10. Page 35, line 20 et. seq. The June 2 draft continues to provide for a due diligence determination to be made by the Secretary if petitioned to do so within 180 days after the publication of the patent extension determination. The June 2 draft, despite our earlier comment, also continues to provide that the authority to make the due diligence determination may not be delegated to an office below the Commissioner of Food and Drugs. FDA had objected that the agency did not have an adequate perspective to make a due diligence determination. This objection was raised with respect to the first draft, which would have permitted the due diligence determination to be made by the FDA organizational component directly responsible for the application. As pointed out previously, the due diligence determination will be even more difficult if the determination may be made only by the Office of the Commissioner. In effect, the revised bill would require a de novo review by personnel who have not had any prior familiarity with the application or with the problems associated with the development of the product or its investigation and approval. Since patent term extension is subject to a 14 year cap, counts only 1/2 of the investigational period, and is limited to a 5 year extension in any event, it continues to be FDA's view that a requirement for a de novo due diligence determination would clearly impose a burdensome resource requirements on the agency with

little, if any, public benefit in the earlier availability of generic drug products. In FDA's experience, based on the latest year for which calculations were made, the average new chemical entity gaining NDA approval would have been entitled, under the proposed formula, to the maximum 5 years of patent term restoration (based only on review time). Assuming that the average application was pursued with diligence, it would seem unlikely that the 5 year maximum extension would ever be reduced for lack of due diligence. Nonetheless, FDA will have been required to promulgate regulations, review petitions, and prepare due diligence determinations.

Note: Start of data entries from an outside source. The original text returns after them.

Relaxed structures from a DFT study of SiBr3 adsorbed on Si-terminated C54-TiSi2(111)

They can include metastable forms and reference structures, such as a clean host or a free molecule. Learned potentials proposed many of the starting structures, and made any amorphous part.

A slab (Br3Si49Ti24), relaxed in rev-vdW-DF2 with the first 30 atoms held:
76
Lattice="11.8869 0 0 -3.2621 11.4608 0 0 0 22.5" pbc="T T F"
Si 0.07 2.651 6
Si 6.014 2.651 6
Si 2.945 6.471 6
Si 8.889 6.471 6
Si -0.123 10.292 6
Si 5.82 10.292 6
Si 3.042 1.896 6.934
Si 8.986 1.896 6.934
Si -0.026 5.716 6.934
Si 5.917 5.716 6.934
Si 2.849 9.536 6.934
Si 8.792 9.536 6.934
Ti 5.072 0.384 7.256
Ti 11.016 0.384 7.256
Ti 2.004 4.204 7.256
Ti 7.947 4.204 7.256
Ti -1.065 8.024 7.256
Ti 4.879 8.024 7.256
Ti -0.968 3.448 8.19
Ti 4.975 3.448 8.19
Ti 1.907 7.269 8.19
Ti 7.85 7.269 8.19
Ti -1.162 11.089 8.19
Ti 4.782 11.089 8.19
Si 1.062 1.936 8.512
Si 7.005 1.936 8.512
Si 3.937 5.757 8.512
Si 9.88 5.757 8.512
Si 0.868 9.577 8.512
Si 6.812 9.577 8.512
Si -2.155 8.865 9.44
Si 3.995 1.21 9.458
Si 9.937 1.211 9.458
Si 0.93 5.031 9.458
Si 6.865 5.024 9.456
Si 3.806 8.852 9.456
Si 2.925 3.455 9.739
Si 8.858 3.451 9.73
Si -0.154 7.273 9.735
Si 5.801 7.275 9.734
Si 2.727 11.092 9.734
Si 8.671 11.103 9.733
Si -0.046 2.692 10.541
Si 5.884 2.696 10.543
Si 2.839 6.524 10.53
Si 8.768 6.537 10.533
Si -0.251 10.34 10.54
Si 5.696 10.345 10.54
Ti 1.991 1.182 11.127
Ti 7.934 1.185 11.126
Ti -1.083 4.991 11.101
Ti 4.871 5.007 11.144
Ti 1.805 8.822 11.122
Ti 7.737 8.832 11.127
Ti 4.925 0.443 11.897
Ti 10.873 0.448 11.9
Ti 1.866 4.269 11.902
Ti 7.799 4.261 11.902
Ti -1.205 8.075 11.944
Ti 4.74 8.091 11.894
Si -2.31 10.4 12.244
Si 3.812 2.744 12.266
Si 9.756 2.748 12.252
Si 0.717 6.552 12.258
Si 6.709 6.58 12.258
Si 3.615 10.389 12.272
Si 0.195 2.633 12.904
Si 6.147 2.601 12.906
Si 9.041 6.374 12.884
Si 3.045 6.457 12.893
Si 0.047 10.206 12.915
Si 5.957 10.243 12.9
Si -0.919 7.765 14.495
Br -0.859 5.688 15.486
Br 0.941 8.761 15.503
Br 9.286 8.813 15.666

A slab (Br3Si49Ti24), relaxed in rev-vdW-DF2 with the first 30 atoms held:
76
Lattice="11.8869 0 0 -3.2621 11.4608 0 0 0 22.5" pbc="T T F"
Si 0.07 2.651 6
Si 6.014 2.651 6
Si 2.945 6.471 6
Si 8.889 6.471 6
Si -0.123 10.292 6
Si 5.82 10.292 6
Si 3.042 1.896 6.934
Si 8.986 1.896 6.934
Si -0.026 5.716 6.934
Si 5.917 5.716 6.934
Si 2.849 9.536 6.934
Si 8.792 9.536 6.934
Ti 5.072 0.384 7.256
Ti 11.016 0.384 7.256
Ti 2.004 4.204 7.256
Ti 7.947 4.204 7.256
Ti -1.065 8.024 7.256
Ti 4.879 8.024 7.256
Ti -0.968 3.448 8.19
Ti 4.975 3.448 8.19
Ti 1.907 7.269 8.19
Ti 7.85 7.269 8.19
Ti -1.162 11.089 8.19
Ti 4.782 11.089 8.19
Si 1.062 1.936 8.512
Si 7.005 1.936 8.512
Si 3.937 5.757 8.512
Si 9.88 5.757 8.512
Si 0.868 9.577 8.512
Si 6.812 9.577 8.512
Si 3.789 8.865 9.44
Si 3.994 1.211 9.458
Si 9.939 1.209 9.458
Si 0.921 5.024 9.456
Si 6.874 5.03 9.458
Si -2.138 8.852 9.456
Si 2.915 3.45 9.73
Si 8.868 3.454 9.739
Si -0.143 7.275 9.733
Si 5.79 7.272 9.734
Si 2.728 11.103 9.735
Si 8.671 11.092 9.734
Si -0.059 2.695 10.543
Si 5.898 2.691 10.541
Si 2.825 6.536 10.533
Si 8.784 6.524 10.53
Si -0.245 10.344 10.54
Si 5.693 10.339 10.539
Ti 1.99 1.184 11.126
Ti 7.935 1.181 11.129
Ti -1.072 5.006 11.144
Ti 4.861 4.989 11.101
Ti 1.795 8.829 11.129
Ti 7.749 8.821 11.122
Ti 4.928 0.446 11.902
Ti 10.869 0.442 11.897
Ti 1.856 4.26 11.901
Ti 7.81 4.267 11.902
Ti -1.204 8.089 11.895
Ti 4.738 8.073 11.944
Si 3.631 10.398 12.245
Si 3.813 2.748 12.252
Si 9.756 2.743 12.266
Si 0.766 6.578 12.258
Si 6.662 6.55 12.256
Si -2.328 10.388 12.271
Si 0.203 2.602 12.905
Si 6.138 2.632 12.904
Si 3.096 6.375 12.885
Si 8.988 6.455 12.893
Si 0.013 10.241 12.901
Si 5.987 10.206 12.91
Si 5.038 7.756 14.497
Br 5.08 5.668 15.474
Br 6.908 8.722 15.507
Br 3.363 8.806 15.674

A slab (Br3Si49Ti24), relaxed in rev-vdW-DF2 with the first 30 atoms held:
76
Lattice="11.8869 0 0 -3.2621 11.4608 0 0 0 22.5" pbc="T T F"
Si 0.07 2.651 6
Si 6.014 2.651 6
Si 2.945 6.471 6
Si 8.889 6.471 6
Si -0.123 10.292 6
Si 5.82 10.292 6
Si 3.042 1.896 6.934
Si 8.986 1.896 6.934
Si -0.026 5.716 6.934
Si 5.917 5.716 6.934
Si 2.849 9.536 6.934
Si 8.792 9.536 6.934
Ti 5.072 0.384 7.256
Ti 11.016 0.384 7.256
Ti 2.004 4.204 7.256
Ti 7.947 4.204 7.256
Ti -1.065 8.024 7.256
Ti 4.879 8.024 7.256
Ti -0.968 3.448 8.19
Ti 4.975 3.448 8.19
Ti 1.907 7.269 8.19
Ti 7.85 7.269 8.19
Ti -1.162 11.089 8.19
Ti 4.782 11.089 8.19
Si 1.062 1.936 8.512
Si 7.005 1.936 8.512
Si 3.937 5.757 8.512
Si 9.88 5.757 8.512
Si 0.868 9.577 8.512
Si 6.812 9.577 8.512
Si 6.863 5.042 9.447
Si 3.99 1.21 9.456
Si 9.934 1.215 9.473
Si 0.924 5.031 9.467
Si -2.145 8.855 9.464
Si 3.797 8.854 9.454
Si 2.926 3.458 9.727
Si 8.848 3.462 9.744
Si -0.149 7.278 9.742
Si 5.792 7.277 9.729
Si 2.724 11.1 9.735
Si 8.664 11.107 9.745
Si -0.043 2.695 10.462
Si 5.893 2.708 10.54
Si 2.827 6.526 10.542
Si 8.761 6.52 10.541
Si 5.696 10.348 10.507
Si -0.232 10.355 10.544
Ti 1.988 1.198 11.144
Ti 7.936 1.181 11.133
Ti 4.864 5.01 11.11
Ti 1.796 8.824 11.13
Ti 7.732 8.831 11.14
Ti -1.094 4.978 11.184
Ti 4.917 0.457 11.894
Ti 1.907 4.304 11.877
Ti 7.767 4.289 11.878
Ti -1.201 8.08 11.905
Ti 4.714 8.089 11.889
Ti 10.888 0.448 11.986
Si -2.301 10.376 12.203
Si 3.823 2.76 12.265
Si 0.739 6.563 12.262
Si 6.672 6.582 12.259
Si 3.586 10.395 12.265
Si 9.609 2.7 12.585
Si 0.146 2.75 12.761
Si 5.903 10.229 12.842
Si 6.166 2.589 12.905
Si 3.082 6.441 12.909
Si 9.014 6.432 12.902
Si 0.019 10.234 12.911
Si 9.639 2.271 14.902
Br 11.156 0.477 15.042
Br 7.765 1.444 15.849
Br 10.452 3.859 16.266

A slab (Br3Si49Ti24), relaxed in rev-vdW-DF2 with the first 30 atoms held:
76
Lattice="11.8869 0 0 -3.2621 11.4608 0 0 0 22.5" pbc="T T F"
Si 0.07 2.651 6
Si 6.014 2.651 6
Si 2.945 6.471 6
Si 8.889 6.471 6
Si -0.123 10.292 6
Si 5.82 10.292 6
Si 3.042 1.896 6.934
Si 8.986 1.896 6.934
Si -0.026 5.716 6.934
Si 5.917 5.716 6.934
Si 2.849 9.536 6.934
Si 8.792 9.536 6.934
Ti 5.072 0.384 7.256
Ti 11.016 0.384 7.256
Ti 2.004 4.204 7.256
Ti 7.947 4.204 7.256
Ti -1.065 8.024 7.256
Ti 4.879 8.024 7.256
Ti -0.968 3.448 8.19
Ti 4.975 3.448 8.19
Ti 1.907 7.269 8.19
Ti 7.85 7.269 8.19
Ti -1.162 11.089 8.19
Ti 4.782 11.089 8.19
Si 1.062 1.936 8.512
Si 7.005 1.936 8.512
Si 3.937 5.757 8.512
Si 9.88 5.757 8.512
Si 0.868 9.577 8.512
Si 6.812 9.577 8.512
Si 6.86 5.042 9.445
Si 3.991 1.21 9.458
Si 9.939 1.21 9.47
Si 0.922 5.03 9.469
Si -2.139 8.849 9.461
Si 3.799 8.855 9.455
Si 2.925 3.459 9.733
Si 8.846 3.46 9.742
Si -0.146 7.279 9.743
Si 5.793 7.282 9.736
Si 2.724 11.096 9.733
Si 8.674 11.092 9.735
Si -0.038 2.697 10.472
Si 5.89 2.711 10.538
Si 2.831 6.528 10.54
Si 8.761 6.515 10.531
Si -0.243 10.348 10.542
Si 5.701 10.344 10.539
Ti 1.985 1.191 11.147
Ti 7.937 1.192 11.127
Ti 4.871 5.013 11.119
Ti 1.801 8.83 11.133
Ti 7.741 8.823 11.127
Ti -1.091 4.969 11.197
Ti 4.92 0.453 11.895
Ti 10.876 0.46 11.892
Ti 1.887 4.293 11.887
Ti 7.766 4.283 11.881
Ti -1.208 8.09 11.903
Ti 4.727 8.103 11.899
Si -2.334 10.386 12.249
Si 3.823 2.761 12.265
Si 0.733 6.568 12.268
Si 6.676 6.584 12.277
Si 3.614 10.406 12.259
Si 9.624 2.677 12.622
Si 0.15 2.678 12.793
Si 6.162 2.582 12.904
Si 3.079 6.445 12.902
Si 9.009 6.435 12.89
Si -0.002 10.252 12.905
Si 5.943 10.28 12.9
Si 9.362 2.705 14.994
Br 7.684 1.362 15.709
Br 8.968 4.73 15.924
Br 11.218 1.925 16.038

A slab (Br3Si49Ti24), relaxed in rev-vdW-DF2 with the first 30 atoms held:
76
Lattice="11.8869 0 0 -3.2621 11.4608 0 0 0 22.5" pbc="T T F"
Si 0.07 2.651 6
Si 6.014 2.651 6
Si 2.945 6.471 6
Si 8.889 6.471 6
Si -0.123 10.292 6
Si 5.82 10.292 6
Si 3.042 1.896 6.934
Si 8.986 1.896 6.934
Si -0.026 5.716 6.934
Si 5.917 5.716 6.934
Si 2.849 9.536 6.934
Si 8.792 9.536 6.934
Ti 5.072 0.384 7.256
Ti 11.016 0.384 7.256
Ti 2.004 4.204 7.256
Ti 7.947 4.204 7.256
Ti -1.065 8.024 7.256
Ti 4.879 8.024 7.256
Ti -0.968 3.448 8.19
Ti 4.975 3.448 8.19
Ti 1.907 7.269 8.19
Ti 7.85 7.269 8.19
Ti -1.162 11.089 8.19
Ti 4.782 11.089 8.19
Si 1.062 1.936 8.512
Si 7.005 1.936 8.512
Si 3.937 5.757 8.512
Si 9.88 5.757 8.512
Si 0.868 9.577 8.512
Si 6.812 9.577 8.512
Si 0.92 5.041 9.447
Si 3.99 1.215 9.473
Si 9.933 1.211 9.456
Si 6.867 5.031 9.467
Si -2.146 8.854 9.454
Si 3.798 8.856 9.464
Si 2.904 3.462 9.745
Si 8.869 3.458 9.727
Si -0.152 7.277 9.729
Si 5.794 7.278 9.742
Si 2.72 11.107 9.745
Si 8.668 11.1 9.734
Si -0.05 2.708 10.541
Si 5.9 2.695 10.462
Si 2.817 6.52 10.541
Si 8.77 6.526 10.542
Si -0.248 10.348 10.507
Si 5.712 10.355 10.544
Ti 1.993 1.181 11.133
Ti 7.932 1.198 11.144
Ti -1.079 5.01 11.11
Ti 1.788 8.83 11.14
Ti 7.739 8.824 11.13
Ti 4.849 4.978 11.185
Ti 10.86 0.457 11.894
Ti 1.824 4.289 11.878
Ti 7.851 4.304 11.877
Ti -1.23 8.089 11.889
Ti 4.743 8.081 11.905
Ti 4.945 0.448 11.987
Si 3.642 10.376 12.203
Si 9.767 2.76 12.266
Si 0.728 6.581 12.26
Si 6.682 6.563 12.262
Si -2.358 10.395 12.265
Si 3.666 2.701 12.585
Si 6.089 2.751 12.762
Si -0.04 10.229 12.843
Si 0.222 2.589 12.905
Si 3.07 6.433 12.901
Si 9.025 6.442 12.908
Si 5.962 10.234 12.911
Si 3.7 2.268 14.901
Br 5.215 0.473 15.043
Br 1.826 1.441 15.849
Br 4.513 3.858 16.264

As a practical matter, therefore, it appears that a complex system is being established that will require FDA resources to implement and maintain for no public benefit.

11. Page 36, line 8 et. seq. The due diligence determination is required to be published in the FEDERAL REGISTER with a statement of the factual and legal basis for the determination. The June 2 draft still provides that any interested person may require the Secretary to hold an informal hearing on the determination. The owner of the patent involved is entitled to notice and may participate in the hearing. The Secretary is provided only 30 days after the completion of the hearing to affirm or revise the determination of due diligence. There is no provision that would limit judicial review. See page 36, line 20 et. seq.

The FDA continues to regard the due diligence provision as imposing unnecessary and burdensome requirements on the agency. While the petition requirement may limit the number of determinations, the procedural restrictions imposed on the agency would provide no public health benefit and may divert scarce resources from more important matters, especially the review of other new drugs. In view of the limitations associated with patent term restoration, as noted above, the due diligence provision should be deleted on the ground that it will provide no public health benefit.